Yes, yes, I know, this has been out for decades, how can John have lived so long and not seen it ? Well, I think it’s due to a variety of factors, such as the length (it’s nearly three hours), the whole mythos surrounding it (it’s so hyped I felt I was better off not watching it for fear of being disappointed), and one main over-riding factor: I don’t really like gangster films.
It may be because I have a childish and simplified view of the way the audience should identify with the main character, but I rarely feel comfortable when watching films where I’m asked to emotionally invest in characters who are criminals, murderers, or gangsters.

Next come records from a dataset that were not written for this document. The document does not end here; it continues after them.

Computed values

* RaGe2O5 (space group Cmce): HSE06 average volume per atom 13 Å³ per atom
* Sc6MnSb2 (space group P-62m), (11-20) surface: r²SCAN surface formation energy 1.1 J/m²
* RbNa2P (space group Pmmn): r2SCAN+rVV10 average volume per atom 29 Å³ per atom
* Ba3GeO4 (space group Pmn21), (1 1 0) facet: r²SCAN (remark: perhaps lowered by a distortion) surface formation energy 0.5 J/m²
MgV3N (Pm-3m) by SevenNet-0 (machine-learned potential) => isotropic aggregate VP 8.030 km s⁻¹, shear sound speed (polycrystalline) 3.612 km s⁻¹, Debye temperature ΘD from the average sound velocity 524.1 K
ordered Mg0.75Cd0.25At2 (I-42m) by r2SCAN+D3(BJ) => electron effective mass m* 0.22 m_e
Sc4Ga3N7 (R-3m) by vdW-DF2 => hole effective mass (harmonic mean over directions) 0.579 m_e
RuLiO3 (Pmmm) by hybrid DFT (HSE06) => mean atomic volume 11.4 Å³ per atom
Calculated properties

## PtCu5 (space group P-3m1)
MACE-MPA-0 (machine-learned potential) results
remark: without LO-TO splitting
highest-frequency Γ mode without LO–TO splitting: 239 1/cm

## ScYO3 (space group No. 161), ε_[0001] = -0.75%, uniaxial
mBJ results
calculated band gap: 5.75 eV
observed: ScYO3 (amorphous): band gap = 6.0 eV (film)

## K6ZnS4 (space group No. 186)
GGA-PBE results
heat of formation: -1.07 eV/atom

## LiBaLaTeO6 (space group No. 216), P = 8 GPa
GGA-PBE results
volume: 12.3 Å³/atom

## In3GaPSb2As (space group No. 25), ε_[001] = -3%, uniaxial
GGA-PBEsol results
remark: without LO-TO splitting
highest-frequency Γ mode without LO–TO splitting: 301 1/cm

## NbW4 (space group No. 166)
SCAN results
remark: doubtful: it includes the strain energy of another functional's geometry
heat of formation: -0.02 eV/atom

## chromium ditelluride (space group No. 205), magnetic moments reversed on every other (111) plane
GGA-PBEsol results
density: 7.418 g/cm3
mean NN distance: 2.667 angstrom

## M'-type yttrium orthotantalate, (100) in-plane biaxial strain of +3%
GGA-PBEsol results
volume: 12.6 Å³/atom
observed: unstrained YTaO4 (P2/c): volume = 12.22 Å³/atom (diffraction)

## Li4CaMgSi2 (space group No. 160), (0001) in-plane biaxial strain of +1%
r2SCAN meta-GGA results
calculated band gap: 0.15 eV

## Ti2CdPb (space group No. 47), (001) in-plane biaxial strain of +0.75%
WC results
D(E) averaged from about 0.2 eV below to about 0.2 eV above EF: 0.837 states/eV per atom
mean Fermi speed: 3.150 10⁵ m/s
strain energy per atom: 1.258 meV per atom
average of the two in-plane principal stresses (tension taken as positive): 1.243 GPa

## CrMnTe2 (space group No. 51), relaxed from Pmma
DFT-LDA results
net magnetic moment μ: 1.71 Bohr magnetons per atom

## AgFe5O8 (space group No. 53)
PBE+U results
largest on-site spin moment: 4.240 Bohr magnetons

## Nb3S4Se2, sheet
GGA-PBE results
remark: doubtful
WF: 5.83 eV

## In7GaAsSb7 (space group Cm)
PET-OMat-S (machine-learned potential) results
lowest q = 0 optical phonon frequency ν_opt (minus sign if imaginary): 23.93 1/cm

## ThGa (space group No. 221)
GGA-PBEsol results
calculated band gap: 0.00 eV

## Mg2ZnSn2 (space group P2/c)
r2SCAN meta-GGA results
calculated band gap: 0.00 eV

I don’t mind if the protagonists are troubled or unsure if they’re doing the right thing or have shades of darkness about them, but fundamentally I want them to be decent and well-meaning. Gangster films are rarely as pleasant as this, and so I tend not to bother watching them as I find myself being uninvolved: “Oh, so Fat Louie’s cutting off Big Tony’s heroin business in Chinatown? Well, aren’t they both drug dealers? Remind me why I should side with one over the other again, will you?”

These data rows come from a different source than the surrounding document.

Simulation summary

formula; symmetry; theory; cell parameter a [Å]; b-axis lattice constant [Å]; unit cell dimension c [Å]; crystal density [g/cc]; nearest-neighbor distance averaged over all atoms [Å]; cell angle beta (conventional cell) [degrees]
Sb2SeTe2; P2_1/m; PBE; 7.369; 4.251; 10.87; 5.793; 2.886; 103.4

First-principles data

PbInSbBr₆ [P-31c] by r²SCAN+rVV10 => convex hull distance ΔE_hull 130 meV atom⁻¹, E_coh 2.70 eV atom⁻¹, ρ_calc 4.66 g/cm³, DFT+SOC formation energy -0.729 eV atom⁻¹
Cu₄AgSb [F-43m] by DFT (r2SCAN) (remark: metallic, and in good metals electrons carry most of the heat) => Pugh's ratio B/G 2.54, longitudinal wave speed cL 4.45 km s⁻¹, speed of sound (transverse waves) 2.26 km s⁻¹, vm 2.53 km s⁻¹, Debye temperature 310 K, minimum lattice thermal conductivity κ_min 0.84 W/m-K
HfCo₄Al₈ [I4/mmm] by DFT (r2SCAN) (remark: metallic, and in good metals electrons carry most of the heat) => Pugh's ratio B/G 1.54, longitudinal wave speed cL 7.01 km s⁻¹, speed of sound (transverse waves) 4.14 km s⁻¹, vm 4.59 km s⁻¹, Debye temperature 574 K, minimum lattice thermal conductivity κ_min 1.5 W/m-K
CaLuCuSe3 [Cmcm] by DFT (r2SCAN) => energy spacing of the two uppermost valence bands 0.00 eV
Sr₂HgI₄ [R-3m] by r²SCAN+rVV10 => average Bader volume of Sr 20.4 Å3, average Bader volume of Hg 49.4 Å3, average Bader volume of I 55.2 Å3
RbAgHg2Br6 [C2/c] by r²SCAN+rVV10 => number of electrons in occupied 4p states per Br atom 5.6, occupied Br 4p band center relative to the valence band maximum -1.84 eV
Mg2Pd5Pt [Pbam] by DFT (r2SCAN) => bare conduction-electron plasma energy Ep 5.07 eV, smallest eigenvalue of the unscreened plasma frequency tensor 4.80 eV, plasmonic FOM (−Re ε/Im ε) at 633 nm 0.38, solar absorptance of an opaque sample 31 %, luminous transmittance of a 10 nm thick film 25 %, spectral extent of optical hyperbolicity 0.00 eV
CaSn₂O₄ [Imma] by r²SCAN shifted to the HSE06 gap => refractive index na at 589 nm 2.38, RI at 589 nm (along b) 2.26, refractive index at 589 nm for light polarized along c 2.25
{"formula": "TiW2Ga2B4", "sg": "Immm", "xc": "r²SCAN", "calculated density [g/cm³]": 10.47, "E_compound − E_competing phases [meV atom⁻¹]": 68, "cohesive energy [eV atom⁻¹]": 6.15, "density of states at the Fermi energy [per eV per atom]": 0.13}
{"formula": "PdZr8P4Se8", "sg": "R3m", "xc": "r²SCAN", "calculated density [g/cm³]": 5.67, "E_compound − E_competing phases [meV atom⁻¹]": 59, "cohesive energy [eV atom⁻¹]": 5.43, "density of states at the Fermi energy [per eV per atom]": 0.30}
Simulation summary

Compound & Theory & Remark & Ec − EF at the interface [eV] & EF − Ev at the interface [eV] \\
\hline
monolayer α-In2Se3 (tetrahedral In down) on Pb(111) & r2SCAN+rVV10 with HSE06 band edges & this method failed a lab check: a barrier's change between two contacts, against spectra & 0.091 & 1.446 \\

| Crystal | Symmetry | Method | Effective mass of electrons [m₀] |
|---|---|---|---|
| Na4ScPu3S8 | R-3m | r2SCAN | 7.40 |
| V$_{3}$O$_{2}$(BO$_{3}$) | P2$_{1}$2$_{1}$2, #18 | r2SCAN+U | 3.60 |
| AgCd$_{2}$TeO$_{6}$ | P1, #1 | r2SCAN | 7.10 |
| Ba3Lu2IrO9 | P-3m1 | r2SCAN | 2.40 |
| Cs$_{2}$InI$_{5}$ | I4mm, #107 | r2SCAN+rVV10 | 0.45 |
| NaGaSiF$_{6}$ | P312, #149 | r2SCAN | 1.20 |
| SrV$_{4}$O$_{9}$ | P4/n, #85 | r2SCAN+U | 8.90 |
| Tl$_{2}$RaO$_{2}$ | R$\bar{3}$m, #166 | r2SCAN+rVV10 | 0.23 |
| Rb$_{2}$NiSnBr$_{6}$ | Fm$\bar{3}$m, #225 | r2SCAN+U+rVV10 | 1.60 |
| Tl4Sc3NpTe8 | R-3m | r2SCAN+rVV10 | 1.00 |
| Sm(OH)2Cl | Pnma | r2SCAN | 1.10 |
| Na2MgMn2O6 | R-3 | r2SCAN+U | 3.20 |
| Ba$_{4}$MgTa$_{10}$O$_{30}$ | Imm2, #44 | r2SCAN | 0.63 |
| orthorhombic hydrogen chloride | - | r2SCAN+rVV10 | 0.48 |
| BaZn(SeO$_{4}$)$_{2}$ | R$\bar{3}$, #148 | r2SCAN | 0.52 |
| C$_{14}$H$_{10}$N$_{2}$O | P$\bar{1}$, #2 | r2SCAN+rVV10 | 4.80 |
| Rb$_{2}$VI$_{4}$Br$_{2}$ | C2/m, #12 | r2SCAN+U+rVV10 | 4.50 |
| PbPtPuO$_{6}$ | P$\bar{3}$1c, #163 | r2SCAN | 11.00 |
| Pt$_{2}$As$_{2}$O$_{7}$ | Fd$\bar{3}$m, #227 | r2SCAN | 1.10 |
| BaCaGeS4 | P21/m, #11 | r2SCAN+rVV10 | 0.88 |
| CdGaIO$_{6}$ | P$\bar{3}$1c, #163 | r2SCAN | 0.33 |
| NaPbIF$_{2}$ | Cmcm, #63 | r2SCAN | 0.77 |
| fluorite uranium(IV) oxide | - | r2SCAN+U | 4.20 |
| Mn$_{5}$SnBr$_{12}$ | C2/m, #12 | r2SCAN+U+rVV10 | 1.70 |
| Rb2Na2CeO4 | C2/m | r2SCAN | 43.00 |
| Cu$_{3}$SiO$_{4}$ | I$\bar{4}$2m, #121 | HSE06 | 2.40 |
| Sr$_{2}$CeN$_{2}$Cl$_{2}$ | I4/mmm, #139 | r2SCAN | 24.00 |
| mercurous sulphate | P2/c, #13 | r2SCAN+rVV10 | 0.40 |
| BiNiV2O8 | P-3m1 | r2SCAN+U | 5.40 |
| Ra$_{3}$Nb$_{2}$VO$_{9}$ | P$\bar{3}$m1, #164 | r2SCAN+U | 1.10 |
| ordered Ga$_{0.75}$Al$_{0.25}$N | Pm, #6 | r2SCAN | 0.23 |
| C$_{36}$H$_{29}$N$_{3}$O$_{8}$ | P1, #1 | r2SCAN+rVV10 | 1.80 |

But a friend lent me the film, so I gave it a go.
And I quite enjoyed it. Granted, it’s rather overshadowed by the fact that parts of it are now pop-cultural currency – the horse’s head, the puffed-out jowls, and some of the dialogue – but I thought it was a pretty decent film. It’s oddly paced, though – the first third or so is all hats and guns and talk of disrespect, and then when Michael legs it to Sicily it looks like a european arthouse film for a while, and then we’re back in the USA for the end again. This last bit didn’t hold my attention as much as the other sections, though this may well be for the reasons mentioned above, as we gradually see Michael becoming his father – if not surpassing his father in terms of scheming and double-crossing. Which is unlikely to be my cup of tea.

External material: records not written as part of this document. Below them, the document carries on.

Crystal; Symmetry; Method; Result
ordered Ba2SbI0.5Br0.5; R-3m; DFT (r2SCAN); ε_∞ (r2SCAN) 6.00
NiSbTh; P-62m; DFT (r2SCAN); formation energy from the elements -0.7 eV/atom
Calculated properties

K3SbO4 in P2/c by DFT (r2SCAN) -> ⟨q_Bader⟩(K) 0.83 e, ⟨q_Bader⟩(Sb) 2.91 e, ⟨q_Bader⟩(O) -1.35 e
EuHI in P4/nmm by hybrid DFT (HSE06) -> calculated minimum direct energy gap 2.58 eV, calculated fundamental gap including spin–orbit effects 2.36 eV
Ca2RhO4 in Cmmm by DFT (r2SCAN) -> paramagnetic Curie temperature θp 273 K
HfNb4Mo5 in P4/mmm by DFT (r2SCAN) -> Hf 5d electron count per atom (filled states) 3.0, centroid of the occupied Hf 5d PDOS (EF = 0) -1.72 eV, Nb 4d electron count per atom (filled states) 4.2, centroid of the occupied Nb 4d PDOS (EF = 0) -2.06 eV, Mo 4d electron count per atom (filled states) 5.3, centroid of the occupied Mo 4d PDOS (EF = 0) -1.88 eV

According to r2SCAN meta-GGA, Al1 Co2 Ta1 in P4/mmm, No. 123 (remark: without LO-TO splitting) has a maximum zone-center phonon frequency (no LO-TO splitting) of 358 cm^-1.
According to MACE-MPA-0 (machine-learned potential), Cu2 In1 Ni1 in F-43m, No. 216 (remark: without LO-TO splitting) has a maximum zone-center phonon frequency (no LO-TO splitting) of 195 cm^-1.
At the DFT (PBEsol) level, sulvanite Cu3NbTe4 in P-43m, No. 215 (remark: without LO-TO splitting) shows a maximum zone-center phonon frequency (no LO-TO splitting) of 261 cm^-1.
According to MACE-MPA-0 (machine-learned potential), Al1 Ni1 Ru1 Ti1 in P4mm, No. 99 (remark: without LO-TO splitting) has a maximum zone-center phonon frequency (no LO-TO splitting) of 347 cm^-1.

amorphous Al2O3 with 7.2 OH per nm², reaction OH* + ethanedithiol → C2H5S2* + H2O (ethanedithiol = 1,2-ethanedithiol), 1.11 nm² cell / r²SCAN+rVV10 (remark: one patch of a glass that a learned potential made; the slab has a lower form) / net Bader charge of the reacting Al atom at the TS 2.58 e / net Bader charge of the reacting O atom at the TS -1.34 e / net Bader charge of the reacting S atom at the TS -0.62 e / net Bader charge of the reacting H atom at the TS 0.58 e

{"formula": "the gas-phase dissociative ionization e⁻ + TiOI2 → TiI2⁺ + O + 2 e⁻", "xc": "r2SCAN-D4//ωB97X-D3(BJ)", "remark": "not checked against measurements", "thermochemical onset at 0 K [eV]": 14.42}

But it’s well directed and written, no question about it; the powerful opening scene comes back into play later in the film, I liked the way that Brando’s offscreen for much of the film but nonetheless looms over proceedings, the talk of family and respect was done in a way that seemed convincing, and the violence was suitably unpleasant. And the cast was an ongoing case of ‘wow, didn’t realise THEY were in this too’ for me, as well as providing solid performances.
So, a good film, and possibly a great gangster film, but to me that’s kind of like a ‘great western’ – it’s just not a genre I have a particular interest in – and I might even watch the first sequel (general consensus tends to be that the third one is to be missed at all costs). And who knows ? I might even do so before I’m 50.